- [Action item] According to the forum thread on micro-benchmarking, which two measures could describe the data as a less aggressive alternative?

- [Passage shown]
Re: micro-benchmarking
On Sat, 2 May 2009, Arved Sandstrom wrote:
Lew wrote:
Giovanni Azua wrote:
[ SNIP ]
A good idea (I think brought up by Tom) would be to measure each iteration
separately and then discard outliers by e.g. [sic] discarding those that
exceed the abs [sic] diff [sic] between the mean and the stddev [sic].
That technique doesn't seem statistically valid.
In the first place, you'd have to use the outliers to calculate the mean
and "stddev".
I've seen techniques before that discard the endmost data points, but never
ones that required statistical analysis to decide what to include or reject
for the statistical analysis.
Doing this is acceptable if it's a step in identifying outliers for
examination, rather than being an automatic elimination step. What
Giovanni suggested might not be the statistical procedure of choice
however; something like Grubb's test would be common enough if your
clean data is normally distributed.
I would have said Chauvenet's criterion rather than Grubb's test - but
only because i'm more familiar with the former! Grubb's test looks more
rigorous to me.
A less aggressive alternative would just be to describe the data by a
median and an interquartile range, thus effectively ignoring all big or
small values. You're not claiming they're 'wrong' in any sense, just not
focusing on them.

- [Provided material]
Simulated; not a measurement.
{"formula": "RbAg2NbCl8", "space_group": "P-1", "property": "orbital make-up of the electronic states", "method": {"name": "r²SCAN+rVV10, with Löwdin's projections of the states", "program": "our DFT code", "known_error": "In our tests on 61 crystals, our DFT code and VASP agreed within 0.05 eV on a centre and 1 point on a share nine times in ten, but another choice of orbitals often changes a share by 10 to 60% of itself, and typically moves a centre by 0.1 eV, or by 0.3 for an early metal's d and 0.7 for a metal's p."}, "notes": ["Our DFT code projects the states on free atoms' orbitals, made orthogonal by Löwdin's method, and our own script averages over energy, so counts and shares are approximate.", "A shell's centre is the mean energy of the middle 80% of its filled states, over all its element's atoms, and its marks are the means around their 10% and 90% points. Its count includes its share of the bonds, so a formally empty shell has one too.", "Energies are from the valence-band top, and states are counted down to −12 eV, or −17 for Rb 4p, Nb 4d and Cl 3p. A shell may have gaps between its marks, so its centre is a mean and needn't be a level. Weight in a distant band can pull a mark far out, and the centre too.", "The shares of the highest filled and the lowest empty state are means over any states that are degenerate with them. Those within 0.3 eV can differ, since a flatter band nearby can outweigh that state.", "The rest of the states lies in shells that aren't named, such as most elements' outer s, or in no orbital, as between the atoms. Most metals' empty p shells aren't projected on, so their neighbours' counts and shares take in part of that weight.", "These states are calculated without spin–orbit coupling, which would split Rb 4p.", "The remaining notes are on the crystal's structure and ground state.", "r²SCAN+rVV10 puts Cu's and Ag's filled d levels too high, so such a compound's gap is typically 1 to 2 eV too narrow, and can close."], "caution": "The crystal's structure or ground state is in some doubt; see the notes after the results.", "structure": {"cell": {"a": 6.192, "b": 6.732, "c": 8.345, "alpha": 72.11, "beta": 82.76, "gamma": 84.07}, "sites": [["Rb", "1a", 0, 0, 0], ["Ag", "2i", 0.489, 0.4939, 0.8048], ["Nb", "1g", 0, 0.5, 0.5], ["Cl", "2i", 0.0448, 0.5149, 0.7775], ["Cl", "2i", 0.1637, 0.8197, 0.3833], ["Cl", "2i", 0.3426, 0.3079, 0.4932], ["Cl", "2i", 0.5053, 0.7999, 0.9263]], "relaxed_in": "r²SCAN+rVV10", "starting_structure": "a calculated one from the Alexandria database"}, "values": {"filled_shells": {"Rb 4p": {"electrons_per_atom": 6.0, "centre_eV": -10.08, "lower_mark_eV": -10.2, "upper_mark_eV": -10.0}, "Ag 4d": {"electrons_per_atom": 9.9, "centre_eV": -2.41, "lower_mark_eV": -3.9, "upper_mark_eV": -1.0}, "Nb 4d": {"electrons_per_atom": 3.5, "centre_eV": null, "lower_mark_eV": null, "upper_mark_eV": -2.8}, "Cl 3p": {"electrons_per_atom": 5.4, "centre_eV": -3.37, "lower_mark_eV": -5.2, "upper_mark_eV": -1.3}}, "shares_within_0.3_eV_of_the_valence_band_top_percent": {"Cl 3p": 58, "Ag 4d": 36, "Nb 4d": 4, "the rest": 2}, "shares_within_0.3_eV_of_the_conduction_band_bottom_percent": {"Nb 4d": 66, "Cl 3p": 26, "Ag 4d": 2, "the rest": 6}, "shares_of_the_highest_filled_state_percent": {"Cl 3p": 62, "Ag 4d": 36, "the rest": 2}, "shares_of_the_lowest_empty_state_percent": {"Nb 4d": 70, "Cl 3p": 18, "Ag 4d": 1, "the rest": 11}}, "ground_state": {"method": "r²SCAN+rVV10", "program": "our DFT code", "energy_above_hull_meV_per_atom": 90, "magnetic_order": "none"}, "notes_on_the_results": {"notes": ["Part of Nb 4d lies far down, among the s bands, which pull its lower mark down to −12.7 eV, and can pull its centre too, which comes out at −5.40 eV, so neither is given as a value.", "The highest energy at which Rb 4p holds most of the states is −9.97 eV, and the next band begins 4.25 eV above that.", "The remaining notes are on the crystal's structure and ground state.", "The crystal's relaxation moved far from the starting structure."]}, "run_times": {"this_property": ["Our DFT code, r²SCAN+rVV10 single point with density of states (12 atoms, 100 k-points, 567-point k-mesh for the density of states): 85 s on 16 vCPUs (Intel Xeon)."]}}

- [Reply] A median and an interquartile range.